**Task requirements**
1/ According to the text on the location of the Biblical Garden of Eden, by what estimated amount did the sea level rise when the waters of the melted glaciers drained to the sea?
2/ Check each statement against the text on the location of the Biblical Garden of Eden. Reply yes if it agrees or no if it does not, and quote the deciding words exactly. (a) The Pleistocene came to an end 11,600 years ago. (b) Sea level rose rapidly and catastrophically only two times. (c) Magic and religion were among the tools that may have been introduced to control the labor of farmers and artisans.

**Text excerpt**
• • • •
So, where was the Biblical Garden of Eden located?

It was in Southeast Asia that man, after emigrating from the semi-deserted savannas of Africa, first found the ideal climatic conditions for development, and it was there that he invented agriculture and civilization. All this took place during the Pleistocene, the last of the geological eras, which ended a scant 11,600 years ago. With the end of the Pleistocene Ice Age, the immense glaciers that covered the whole of the northern half of North America and Eurasia melted away. Their waters drained to the sea, whose level rose by the estimated amount of about 100 – 150 meters (dos Santos, 2005).

As the Ice Age ended, there was sea water rise drowned forever the huge continental shelf of Southeast Asia, namely the Sundaland, and caused a population dispersal which fertilized the Neolithic cultures of China, India, Mesopotamia, Egypt and the eastern Mediterranean, thus creating the first civilizations. There were three catastrophic and rapid rises in sea level. The last of these, which finished shortly before the start of civilization in Mesopotamia, may have been the one that was remembered. The Southeast Asian contributions to the building of the first cities in Mesopotamia may not have been solely technological. While they may have brought the new ideas and skills of megalithic construction cereal domestication, sea-faring, astronomy, navigation, trade and commerce, they may also have introduced the tools to harness and control the labor of the farmers and artisans. These included magic, religion, and concepts of state, kingship and social hierarchy. Uniquely shared folklore shows that counterparts and originals for nearly every Middle Eastern and European mythological archetype, including the Flood, can be found in the islands of Indonesia and the southwest Pacific. Southeast Asia is revealed as the original Garden of Eden and the Flood as the force which drove people from Paradise (Oppenheimer, 1997).
• • • •
**Material provided**

["Al", 0.2672, 0.2881, 0.7188], ["O", 0.1513, 0.9794, 0.757], ["Al", 0.794, 0.3323, 0.7488], ["Al", 0.6834, 0.4476, 0.9124], ["O", 0.3787, 0.5141, 0.9619], ["O", 0.5757, 0.8903, 0.6474], ["N", 0.8292, 0.9461, 0.4963], ["O", 0.8795, 0.5518, 0.6806], ["O", 0.7376, 0.4284, 0.7799], ["Hf", 0.228, 0.2121, 0.9416], ["Hf", 0.4015, 0.205, 0.8773], ["O", 0.7167, 0.6028, 0.73], ["Al", 0.9215, 0.0841, 0.5778], ["O", 0.8809, 0.2996, 0.6638], ["N", 0.1191, 0.0002, 0.8478], ["O", 0.6019, 0.5179, 0.9408], ["Al", 0.8584, 0.9196, 0.6361], ["Hf", 0.8103, 0.6935, 0.7001], ["O", 0.7712, 0.9553, 0.9496], ["O", 0.9385, 0.4177, 0.9731], ["Al", 0.8409, 0.6972, 0.5968], ["Al", 0.4468, 0.0551, 0.7005], ["O", 0.0173, 0.1885, 0.5796], ["Al", 0.2082, 0.9474, 0.7103], ["O", 0.3379, 0.2911, 0.7625], ["Hf", 0.7981, 0.1601, 0.6674], ["O", 0.2574, 0.6031, 0.7272], ["O", 0.765, 0.3123, 0.5212], ["Hf", 0.5828, 0.6984, 0.8244], ["O", 0.7979, 0.7957, 0.8946], ["Hf", 0.9238, 0.0108, 0.8341], ["Hf", 0.8251, 0.7519, 0.8422], ["O", 0.6093, 0.0305, 0.5827], ["O", 0.0559, 0.6044, 0.5338], ["O", 0.9431, 0.5913, 0.6035], ["Al", 0.9862, 0.1967, 0.919], ["N", 0.7477, 0.9985, 0.6625], ["O", 0.5267, 0.9394, 0.7949], ["N", 0.7532, 0.358, 0.9443], ["O", 0.2952, 0.3961, 0.687], ["N", 0.7809, 0.0719, 0.8245], ["O", 0.3971, 0.4694, 0.8878], ["N", 0.0383, 0.4348, 0.6618], ["O", 0.2696, 0.074, 0.9606], ["O", 0.1179, 0.5776, 0.8402], ["O", 0.9847, 0.8295, 0.9446], ["O", 0.3961, 0.052, 0.8961], ["O", 0.5508, 0.9281, 0.9308], ["O", 0.8581, 0.3221, 0.5864], ["Hf", 0.0994, 0.437, 0.9491], ["N", 0.0813, 0.2729, 0.9488], ["Al", 0.9032, 0.3295, 0.5341], ["O", 0.7565, 0.1427, 0.9007], ["O", 0.1174, 0.7597, 0.7882], ["Hf", 0.5993, 0.2664, 0.7059], ["Al", 0.9109, 0.4181, 0.6861], ["Hf", 0.3967, 0.6413, 0.598], ["O", 0.2113, 0.4514, 0.9057], ["O", 0.0055, 0.0504, 0.5346], ["O", 0.5562, 0.552, 0.7914], ["Al", 0.1297, 0.1246, 0.8699], ["O", 0.709, 0.3829, 0.7095], ["O", 0.9308, 0.9569, 0.8913], ["O", 0.6951, 0.8053, 0.8136], ["N", 0.6768, 0.2177, 0.6413], ["O", 0.5339, 0.8176, 0.8589], ["N", 0.4901, 0.7249, 0.9459], ["Al", 0.3334, 0.409, 0.9336], ["Hf", 0.1569, 0.4779, 0.6976], ["O", 0.1994, 0.3999, 0.8212], ["O", 0.3804, 0.7521, 0.7198], ["Hf", 0.6762, 0.9553, 0.8102], ["Hf", 0.044, 0.802, 0.6525], ["Al", 0.023, 0.2629, 0.7378], ["O", 0.3167, 0.5713, 0.6497], ["O", 0.6712, 0.8367, 0.528], ["O", 0.5275, 0.9453, 0.7185], ["O", 0.6971, 0.7443, 0.6026], ["Hf", 0.2865, 0.065, 0.5608], ["N", 0.435, 0.3798, 0.5222], ["O", 0.1249, 0.5773, 0.9779], ["Al", 0.0337, 0.7316, 0.5526], ["O", 0.7318, 0.6231, 0.831], ["O", 0.9892, 0.2601, 0.507]]}, "structure_after_r2scan": {"lattice_angstrom": [[13.113, 0.0, 0.0], [0.0, 13.113, 0.0], [0.0, 0.0, 34.07]], "sites_fractional": [["In", 0.9875, 0.9625, 0.4788], ["In", 0.3829, 0.2318, 0.5048], ["In", 0.9973, 0.5011, 0.473], ["In", 0.237, 0.6511, 0.5045], ["In", 0.5203, 0.0279, 0.474], ["In", 0.7425, 0.192, 0.4783], ["In", 0.5124, 0.4698, 0.4819], ["In", 0.7718, 0.8013, 0.471], ["Sb", 0.1385, 0.3623, 0.4421], ["Sb", 0.3751, 0.1386, 0.4299], ["Sb", 0.1443, 0.8544, 0.4403], ["Sb", 0.3714, 0.6008, 0.4408], ["Sb", 0.6434, 0.3586, 0.4323], ["Sb", 0.8941, 0.1172, 0.4296], ["Sb", 0.6113, 0.8763, 0.4266], ["Sb", 0.8763, 0.6409, 0.4317], ["In", 0.0077, 0.2617, 0.3866], ["In", 0.239, 0.9932, 0.3875], ["In", 0.0124, 0.7625, 0.3849], ["In", 0.2378, 0.4877, 0.3868], ["In", 0.5054, 0.2559, 0.383], ["In", 0.753, 0.0036, 0.3843], ["In", 0.486, 0.7392, 0.386], ["In", 0.7533, 0.5022, 0.3855], ["Sb", 0.125, 0.125, 0.3368], ["Sb", 0.375, 0.375, 0.3368], ["Sb", 0.125, 0.625, 0.3368], ["Sb", 0.375, 0.875, 0.3368], ["Sb", 0.625, 0.125, 0.3368], ["Sb", 0.875, 0.375, 0.3368], ["Sb", 0.625, 0.625, 0.3368], ["Sb", 0.875, 0.875, 0.3368], ["In", 0.0, 0.0, 0.2887], ["In", 0.25, 0.25, 0.2887], ["In", 0.0, 0.5, 0.2887], ["In", 0.25, 0.75, 0.2887], ["In", 0.5, 0.0, 0.2887], ["In", 0.75, 0.25, 0.2887], ["In", 0.5, 0.5, 0.2887], ["In", 0.75, 0.75, 0.2887], ["Sb", 0.125, 0.375, 0.2406], ["Sb", 0.375, 0.125, 0.2406], ["Sb", 0.125, 0.875, 0.2406], ["Sb", 0.375, 0.625, 0.2406], ["Sb", 0.625, 0.375, 0.2406], ["Sb", 0.875, 0.125, 0.2406], ["Sb", 0.625, 0.875, 0.2406], ["Sb", 0.875, 0.625, 0.2406], ["In", 0.0, 0.25, 0.1924], ["In", 0.25, 0.0, 0.1924], ["In", 0.0, 0.75, 0.1924], ["In", 0.25, 0.5, 0.1924], ["In", 0.5, 0.25, 0.1924], ["In", 0.75, 0.0, 0.1924], ["In", 0.5, 0.75, 0.1924], ["In", 0.75, 0.5, 0.1924], ["Sb", 0.125, 0.125, 0.1443], ["Sb", 0.375, 0.375, 0.1443], ["Sb", 0.125, 0.625, 0.1443], ["Sb", 0.375, 0.875, 0.1443], ["Sb", 0.625, 0.125, 0.1443], ["Sb", 0.875, 0.375, 0.1443], ["Sb", 0.625, 0.625, 0.1443], ["Sb", 0.875, 0.875, 0.1443], ["In", 0.0076, 0.9904, 0.0961], ["In", 0.2553, 0.2465, 0.0966], ["In", 0.9982, 0.4996, 0.0945], ["In", 0.2477, 0.7508, 0.0975], ["In", 0.5055, 0.997, 0.097], ["In", 0.7467, 0.251, 0.0963], ["In", 0.5043, 0.4959, 0.0956], ["In", 0.7602, 0.7386, 0.0927], ["Sb", 0.1319, 0.3751, 0.0519], ["Sb", 0.3976, 0.1352, 0.0481], ["Sb", 0.1221, 0.8567, 0.0428], ["Sb", 0.3883, 0.6406, 0.052], ["Sb", 0.6007, 0.3475, 0.0445], ["Sb", 0.8852, 0.1282, 0.0522], ["Sb", 0.631, 0.8724, 0.0483], ["Sb", 0.8724, 0.6041, 0.0356], ["In", 0.9983, 0.254, 0.0001], ["In", 0.2835, 0.9784, 0.0151], ["In", 0.0394, 0.6956, 0.9888], ["In", 0.2725, 0.5055, 0.0083], ["In", 0.5174, 0.2098, 0.9779], ["In", 0.7446, 0.0182, 0.0069], ["In", 0.4857, 0.7803, 0.9992], ["In", 0.745, 0.4412, 0.9967], ["Al", 0.6195, 0.7388, 0.6401], ["O", 0.5183, 0.6529, 0.6406], ["N", 0.4036, 0.2548, 0.9341], ["O", 0.9826, 0.9066, 0.7278], ["Hf", 0.4463, 0.8502, 0.7566], ["O", 0.019, 0.4737, 0.9071], ["Hf", 0.5083, 0.4451, 0.8405], ["Al", 0.2491, 0.7754, 0.5785], ["O", 0.5136, 0.1329, 0.7298], ["O", 0.7826, 0.5821, 0.5674], ["O", 0.9927, 0.0595, 0.7881], ["Hf", 0.7894, 0.4503, 0.8371], ["Hf", 0.736, 0.243, 0.5796], ["O", 0.8471, 0.2189, 0.7786], ["Al", 0.0111, 0.4997, 0.5606], ["O", 0.3254, 0.7386, 0.6246], ["Hf", 0.4982, 0.5627, 0.9279], ["O", 0.2882, 0.9006, 0.5709], ["O", 0.4966, 0.5047, 0.7156], ["O", 0.2281, 0.8639, 0.9303], ["O", 0.565, 0.3215, 0.752], ["O", 0.6956, 0.7363, 0.6823], ["N", 0.9076, 0.8468, 0.8106], ["O", 0.5332, 0.0693, 0.6556], ["O", 0.5742, 0.1663, 0.8889], ["Hf", 0.4905, 0.1955, 0.7853], ["O", 0.0449, 0.254, 0.7904], ["Al", 0.0141, 0.5463, 0.6493], ["N", 0.9168, 0.4555, 0.5237], ["Hf", 0.6599, 0.0161, 0.9216], ["O", 0.5182, 0.2946, 0.6651], ["N", 0.4344, 0.0785, 0.5293], ["Hf", 0.9331, 0.2533, 0.834], ["Al", 0.0436, 0.0097, 0.747], ["N", 0.3729, 0.497, 0.8068], ["Hf", 0.6943, 0.8849, 0.7043], ["O", 0.011, 0.1404, 0.8631], ["N", 0.4478, 0.2983, 0.8315], ["N", 0.1125, 0.6223, 0.6747], ["Hf", 0.0148, 0.2784, 0.6203], ["O", 0.3077, 0.6399, 0.8884], ["O", 0.1797, 0.0076, 0.6734], ["Al", 0.9019, 0.3918, 0.9244], ["O", 0.5208, 0.6533, 0.5607], ["O", 0.4873, 0.7089, 0.785], ["Al", 0.7774, 0.1982, 0.9454], ["O", 0.0072, 0.9289, 0.6482], ["Hf", 0.7522, 0.966, 0.5399], ["Hf", 0.0921, 0.4, 0.7879], ["Hf", 0.6612, 0.6788, 0.5492], ["Al", 0.0963, 0.6886, 0.8352], ["O", 0.7276, 0.9799, 0.7555], ["Hf", 0.4367, 0.4373, 0.6654], ["Hf", 0.2971, 0.6897, 0.6786], ["O", 0.961, 0.6988, 0.7371], ["N", 0.6503, 0.0834, 0.5096], ["N", 0.9557, 0.4186, 0.8258], ["N", 0.5586, 0.2216, 0.5804], ["O", 0.8125, 0.115, 0.5617], ["Al", 0.5266, 0.3596, 0.57], ["Al", 0.3453, 0.9473, 0.9334], ["O", 0.4671, 0.4473, 0.6064], ["O", 0.387, 0.8431, 0.8939], ["Hf", 0.2764, 0.5127, 0.8608], ["Hf", 0.6946, 0.1641, 0.8526], ["O", 0.3887, 0.8969, 0.98], ["Al", 0.632, 0.9841, 0.6323], ["O", 0.6566, 0.5543, 0.5075], ["O", 0.0972, 0.5155, 0.7477], ["O", 0.6465, 0.413, 0.8658], ["O", 0.2124, 0.1347, 0.5286], ["O", 0.6625, 0.3903, 0.5707], ["O", 0.8638, 0.9431, 0.5859], ["Al", 0.3374, 0.3543, 0.8028], ["O", 0.8214, 0.4773, 0.8955], ["O", 0.9384, 0.0995, 0.6332], ["O", 0.7835, 0.2892, 0.8455], ["O", 0.1221, 0.1778, 0.6469], ["O", 0.4429, 0.087, 0.823], ["O", 0.3139, 0.1069, 0.6113], ["O", 0.3069, 0.6559, 0.5599], ["Al", 0.0104, 0.515, 0.8596], ["Al", 0.2723, 0.7672, 0.895], ["N", 0.1592, 0.7849, 0.8637], ["Al", 0.5554, 0.1925, 0.6316], ["Hf", 0.1953, 0.8809, 0.8111], ["O", 0.9045, 0.1616, 0.957], ["O", 0.0486, 0.3756, 0.5749], ["N", 0.902, 0.7482, 0.6462], ["O", 0.6241, 0.9921, 0.8597], ["O", 0.9288, 0.7361, 0.5577], ["Hf", 0.6439, 0.4691, 0.7438], ["Al", 0.7634, 0.1106, 0.7719], ["Hf", 0.0936, 0.9043, 0.9039], ["O", 0.3496, 0.884, 0.8067], ["O", 0.1637, 0.7736, 0.5311], ["Al", 0.5128, 0.7975, 0.9102], ["O", 0.3165, 0.1577, 0.6934], ["O", 0.6413, 0.1589, 0.7945], ["O", 0.9387, 0.2866, 0.8946], ["O", 0.0988, 0.0594, 0.9192], ["N", 0.6609, 0.1244, 0.9682], ["O", 0.2541, 0.3572, 0.9716], ["Al", 0.0798, 0.1523, 0.5304], ["O", 0.3609, 0.9512, 0.7186], ["O", 0.538, 0.5895, 0.8687], ["Hf", 0.758, 0.4629, 0.5332], ["O", 0.1204, 0.7559, 0.6016], ["O", 0.9704, 0.6436, 0.8477], ["Hf", 0.4164, 0.5869, 0.7575], ["N", 0.1857, 0.7941, 0.6992], ["Al", 0.0515, 0.0603, 0.6619], ["Hf", 0.1105, 0.667, 0.7348], ["O", 0.7466, 0.1537, 0.7204], ["N", 0.2545, 0.1799, 0.8823], ["Al", 0.9168, 0.8235, 0.757], ["Al", 0.5591, 0.1013, 0.552], ["O", 0.9444, 0.3508, 0.7346], ["N", 0.1542, 0.3212, 0.7317], ["O", 0.7995, 0.7994, 0.7343], ["Hf", 0.4667, 0.9426, 0.8485], ["Al", 0.244, 0.1197, 0.6536], ["O", 0.0256, 0.116, 0.7133], ["Al", 0.8743, 0.8619, 0.9254], ["Al", 0.2827, 0.2646, 0.7198], ["O", 0.1694, 0.9594, 0.7572], ["Al", 0.8179, 0.3266, 0.7513], ["Al", 0.7015, 0.4259, 0.9134], ["O", 0.3964, 0.4933, 0.9628], ["O", 0.5904, 0.8671, 0.6476], ["N", 0.8391, 0.9296, 0.4944], ["O", 0.8993, 0.5291, 0.6792], ["O", 0.757, 0.4179, 0.7811], ["Hf", 0.2425, 0.1937, 0.9415], ["Hf", 0.4161, 0.1811, 0.8777], ["O", 0.7308, 0.5761, 0.7259], ["Al", 0.9357, 0.0645, 0.5773], ["O", 0.9041, 0.2756, 0.6663], ["N", 0.1305, 0.978, 0.8474], ["O", 0.6287, 0.4996, 0.9452], ["Al", 0.8745, 0.8969, 0.6348], ["Hf", 0.8286, 0.6703, 0.6995], ["O", 0.7799, 0.9393, 0.9487], ["O", 0.9618, 0.3995, 0.9717], ["Al", 0.8623, 0.6767, 0.596], ["Al", 0.4684, 0.0295, 0.7011], ["O", 0.0288, 0.1712, 0.5778], ["Al", 0.2275, 0.927, 0.7108], ["O", 0.3533, 0.2689, 0.7635], ["Hf", 0.8151, 0.1366, 0.6673], ["O", 0.275, 0.5814, 0.7284], ["O", 0.79, 0.2987, 0.5229], ["Hf", 0.5976, 0.6759, 0.8261], ["O", 0.8103, 0.7754, 0.8949], ["Hf", 0.9393, 0.9909, 0.8338], ["Hf", 0.8392, 0.7294, 0.8432], ["O", 0.6242, 0.0088, 0.5824], ["O", 0.087, 0.589, 0.5337], ["O", 0.9692, 0.5722, 0.6021], ["Al", 0.9998, 0.1756, 0.9191], ["N", 0.7645, 0.9739, 0.6611], ["O", 0.5463, 0.9138, 0.7955], ["N", 0.7691, 0.3388, 0.9463], ["O", 0.313, 0.3721, 0.6883], ["N", 0.7975, 0.0558, 0.8242], ["O", 0.4149, 0.4499, 0.889], ["N", 0.0588, 0.4133, 0.6595], ["O", 0.2834, 0.0541, 0.9593], ["O", 0.1338, 0.5562, 0.8392], ["O", 0.9948, 0.8111, 0.944], ["O", 0.408, 0.0272, 0.8952], ["O", 0.5609, 0.9093, 0.9301], ["O", 0.8738, 0.3054, 0.5895], ["Hf", 0.1133, 0.4179, 0.9497], ["N", 0.096, 0.2517, 0.9482], ["Al", 0.9354, 0.3178, 0.5383], ["O", 0.7714, 0.1235, 0.901], ["O", 0.1317, 0.7405, 0.7884], ["Hf", 0.6188, 0.2406, 0.7075], ["Al", 0.9328, 0.3973, 0.6858], ["Hf", 0.4173, 0.6134, 0.6001], ["O", 0.2286, 0.4286, 0.9054], ["O", 0.0155, 0.0313, 0.5334], ["O", 0.5731, 0.5305, 0.7922], ["Al", 0.1442, 0.1018, 0.8702], ["O", 0.7295, 0.3558, 0.7123], ["O", 0.9422, 0.9367, 0.8908], ["O", 0.7093, 0.7804, 0.8141], ["N", 0.6972, 0.1985, 0.6412], ["O", 0.5482, 0.7944, 0.8602], ["N", 0.5047, 0.7022, 0.947], ["Al", 0.3479, 0.3899, 0.9339], ["Hf", 0.1758, 0.4552, 0.6974], ["O", 0.2142, 0.3777, 0.8205], ["O", 0.3998, 0.7293, 0.7212], ["Hf", 0.6964, 0.9313, 0.8104], ["Hf", 0.0634, 0.7826, 0.654], ["Al", 0.0378, 0.2393, 0.7378], ["O", 0.3339, 0.5469, 0.652], ["O", 0.685, 0.8174, 0.528], ["O", 0.5465, 0.9212, 0.7192], ["O", 0.7143, 0.7253, 0.6028], ["Hf", 0.3043, 0.0432, 0.5601], ["N", 0.4561, 0.3656, 0.5236], ["O", 0.1382, 0.5634, 0.9757], ["Al", 0.0575, 0.7174, 0.5544], ["O", 0.747, 0.6004, 0.8331], ["O", 0.0084, 0.2444, 0.5063]]}, "definitions": "The barrier for holes is the channel's valence edge less the insulator's, and that for electrons is the insulator's conduction edge less the channel's. By our own rule, the glass's valence edge passes over one filled level for every 20 anions, which in oxides usually puts it 0.2 to 0.7 eV under the highest, and with nitrogen can put it further. Its conduction edge passes over up to as many empty levels that are spread over fewer than ten atoms.", "notes_on_the_results": {"caveats": ["The channel has next to no gap in this calculation, and any that the real one has would lower the barrier for electrons."]}, "run_times": ["r²SCAN and HSE06 on the channel's crystal in our DFT code (8 atoms): 59 s on 16 vCPUs (AMD EPYC).", "melt, quench and vibrations of the glass with PET-MAD, 6 runs (114 atoms): 3,104 to 4,281 s each on 4 vCPUs (AMD EPYC).", "r²SCAN relaxation of the glass in our DFT code, 6 runs (114 atoms): 205 to 747 s each on 16 vCPUs (Intel Xeon).", "levels of the glass in our DFT code, once with HSE06 and twice with dielectric-dependent PBE0, 6 runs (114 atoms): 409 to 640 s each on 16 vCPUs (AMD EPYC).", "melt and quench of the insulator on the channel with PET-MAD, 10 runs (296 atoms): 1,260 to 3,901 s each on 16 vCPUs (AMD EPYC).", "r²SCAN relaxation of the stack in our DFT code, 10 runs (296 atoms): 622 to 1,046 s each on 16 vCPUs (AMD EPYC, Intel Xeon)."]}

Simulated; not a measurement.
{"formula": "RbKCrO4", "space_group": "P2_1/m", "property": "band gap", "method": {"name": "HSE06, without phonons or spin–orbit coupling, but for the values that name the coupling", "program": "dft", "known_error": "We have no test on chromates, and in our tests on 35 oxides of other early transition metals with wide gaps, HSE06 lay 1.0 eV above the measured edge of absorption on average."}, "notes": ["The chromate ion also absorbs light below this gap, by an excitation within the ion, so the gap is no edge of absorption.", "HSE06's band edges were sought on its k-mesh, at points where the ground state's bands lie at or near their edges, and where its own levels pointed to a narrower gap. So a place that symmetry doesn't fix is usually taken from those bands, and is only rough.", "Coordinates of k are in the reciprocal axes of the conventional cell."], "values": {"band_gap_eV": 4.6, "gap_type": "indirect, but nearly direct", "valence_top_at": "zone-boundary point k = (0.5, 0, −0.5)", "conduction_bottom_at": "near k = (0.5, 0.38, −0.5)", "least_direct_gap_eV": 4.62, "least_direct_gap_at": "zone-boundary point k = (0.5, 0, 0)", "band_gap_with_spin_orbit_eV": 4.6}, "structure": {"cell": {"a": 5.435, "b": 5.892, "c": 7.962, "beta": 106.02}, "sites": [["Rb", "2e", 0.175, 0.25, 0.1141], ["K", "2e", 0.7948, 0.25, 0.4867], ["Cr", "2e", 0.3958, 0.25, 0.7324], ["O", "2e", 0.3106, 0.25, 0.515], ["O", "2e", 0.7094, 0.25, 0.8028], ["O", "4f", 0.2779, 0.0228, 0.7991]], "relaxed_in": "r²SCAN", "starting_structure": "a calculated one from the Alexandria database"}, "ground_state": {"method": "r²SCAN", "program": "dft", "energy_above_hull_meV_per_atom": 22, "band_gap_eV": 3.41, "magnetic_order": "none"}, "notes_on_the_results": {"notes": ["Spin–orbit coupling doesn't change the gap in r²SCAN on this structure, and so is taken not to change HSE06's."]}, "run_times": {"this_property": ["HSE06 single point with band energies (14 atoms, 24 k-points, bands at 7 k-points): 14 s on 16 vCPUs (Intel Xeon).", "r²SCAN+SOC single point with band energies (14 atoms, 40 k-points, with a search for the band edges over many further k-points): 12 s on 16 vCPUs (AMD EPYC).", "Together these used 6.9 vCPU-minutes.", "Of these, the runs added for a study of the band edges with spin–orbit coupling (methods run: r²SCAN+SOC) used 3.2 vCPU-minutes.", "A calculation may also rest on runs that weren't added for it."]}}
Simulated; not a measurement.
{"formula": "Y2CuAg3", "space_group": "P4mm", "property": "relaxed structure and formation energy", "method": {"name": "r²SCAN", "program": "dft", "known_error": "On alloys and other crystals with few anions or none in our tests, it missed measured formation enthalpies by 0.05 eV per atom and volumes by 1.5% on average. Its competing phases and elements may have used any of our builds. Put on one zero, their energies agreed within 0.13 meV per atom in nine of ten, but about one magnetic run in fifty ended in another state."}, "notes": ["A learned potential took the relaxation's first steps, and DFT finished it. No distortion of lower symmetry was looked for, except any that an order of spins or orbitals brings, so the crystal may be unstable against one.", "The hull is built from a list of measured and predicted phases of these elements, in the same method. Most of those were relaxed by a learned potential and then loosely by DFT, which in a few left the potential's cell as it was.", "In our tests the cohesive energies of 22 transition metals missed by 0.4 eV per atom on average, and a compound carries its elements' errors in proportion.", "The states at the Fermi level are averaged over about 0.1 eV.", "A label such as Y1 counts that element's sites, in the structure's order.", "The formation energy is relative to hcp Y (ferromagnetic in r²SCAN, unlike the real metal; the moments lower that metal by about 40 meV per Y atom), fcc Cu and fcc Ag.", "Our list of phases has no other structure of this formula, so none was compared."], "values": {"formation_energy_eV_per_atom": -0.254, "energy_above_hull_meV_per_atom": 44, "cohesive_energy_eV_per_atom": 3.71, "band_gap_eV": 0.0, "states_at_fermi_level_per_eV_per_atom": 0.38, "unenhanced_sommerfeld_coefficient_mJ_per_K2_per_mol_of_atoms": 0.89, "density_g_per_cm3": 7.69, "volume_Å3_per_atom": 20.34, "magnetic_order": "none", "dimensions_of_bonding": 3, "is_polar": true, "nearest_neighbours_Å": {"Y–Ag": 2.87, "Cu–Ag": 2.94, "Ag–Ag": 2.96, "Y–Cu": 2.97}, "neighbours": {"Y1": "1 Cu at 2.97 Å, 9 Ag (4 at 3.02, 4 at 3.06 and 1 at 3.08 Å) and 4 Y at 3.65 Å", "Y2": "6 Ag (1 at 2.87, 4 at 3.05 and 1 at 3.07 Å), 4 Cu at 2.97 Å and 4 Y at 3.65 Å", "Cu": "5 Ag (4 at 2.94 and 1 at 3.09 Å) and 5 Y at 2.97 Å", "Ag1": "4 Ag at 2.96 Å, 5 Y (4 at 3.05 and 1 at 3.08 Å) and 1 Cu at 3.09 Å", "Ag2": "5 Y (1 at 2.87 and 4 at 3.02 Å), 4 Cu at 2.94 Å and 1 Ag at 3.21 Å", "Ag3": "5 Ag (4 at 2.96 and 1 at 3.21 Å) and 5 Y (4 at 3.06 and 1 at 3.07 Å)"}, "shortest_distances_of_other_pairs_Å": {"Cu–Cu": 3.65}, "lowest_mixture_of_other_formulas": [{"formula": "YAg2", "space_group": "I4/mmm", "share_of_atoms": 0.75, "formation_energy_eV_per_atom": -0.315, "structure_is_from": "the Materials Project"}, {"formula": "YCu2", "space_group": "Imma", "share_of_atoms": 0.25, "formation_energy_eV_per_atom": -0.244, "structure_is_from": "the Materials Project"}], "energy_above_that_mixture_meV_per_atom": 44}, "structure": {"cell": {"a": 3.652, "c": 9.149}, "sites": [["Y", "1a", 0, 0, 0], ["Y", "1b", 0.5, 0.5, 0.485], ["Cu", "1a", 0, 0, 0.3247], ["Ag", "1a", 0, 0, 0.663], ["Ag", "1b", 0.5, 0.5, 0.1714], ["Ag", "1b", 0.5, 0.5, 0.8208]], "relaxed_in": "r²SCAN", "before_relaxation": {"source": "a calculated one from the Open Quantum Materials Database", "space_group": "P4mm", "cell": {"a": 3.706, "c": 9.174}, "sites": [["Y", "1a", 0, 0, 0], ["Y", "1b", 0.5, 0.5, 0.4851], ["Cu", "1a", 0, 0, 0.3274], ["Ag", "1a", 0, 0, 0.661], ["Ag", "1b", 0.5, 0.5, 0.169], ["Ag", "1b", 0.5, 0.5, 0.8225]]}}, "notes_on_the_results": {"notes": ["No lower state came from starting with parallel spins."]}, "run_times": {"relaxation_and_ground_state": ["The learned potential PET-MAD, first guess at the structure, which DFT may not use (6 atoms): 12 s on 4 vCPUs (AMD EPYC).", "r²SCAN single point, 5 runs (6 atoms): from 11 s (100 k-points, spin-polarised) to 22 s (256 k-points, spin-polarised, light settings) on 4 vCPUs (AMD EPYC), summing to 84 s.", "r²SCAN relaxation (6 atoms, 294 k-points, 4 steps): 24 s on 4 vCPUs (AMD EPYC).", "r²SCAN single point with band energies (6 atoms, 384 k-points, bands at 178 k-points): 19 s on 4 vCPUs (AMD EPYC).", "Together these used 9.3 vCPU-minutes."]}}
• • • •
**Outputs by task**
1/ About 100 – 150 meters.

2/
(a) Yes: "the Pleistocene, the last of the geological eras, which ended a scant 11,600 years ago"
(b) No: "There were three catastrophic and rapid rises in sea level."
(c) Yes: "they may also have introduced the tools to harness and control the labor of the farmers and artisans. These included magic, religion, and concepts of state, kingship and social hierarchy."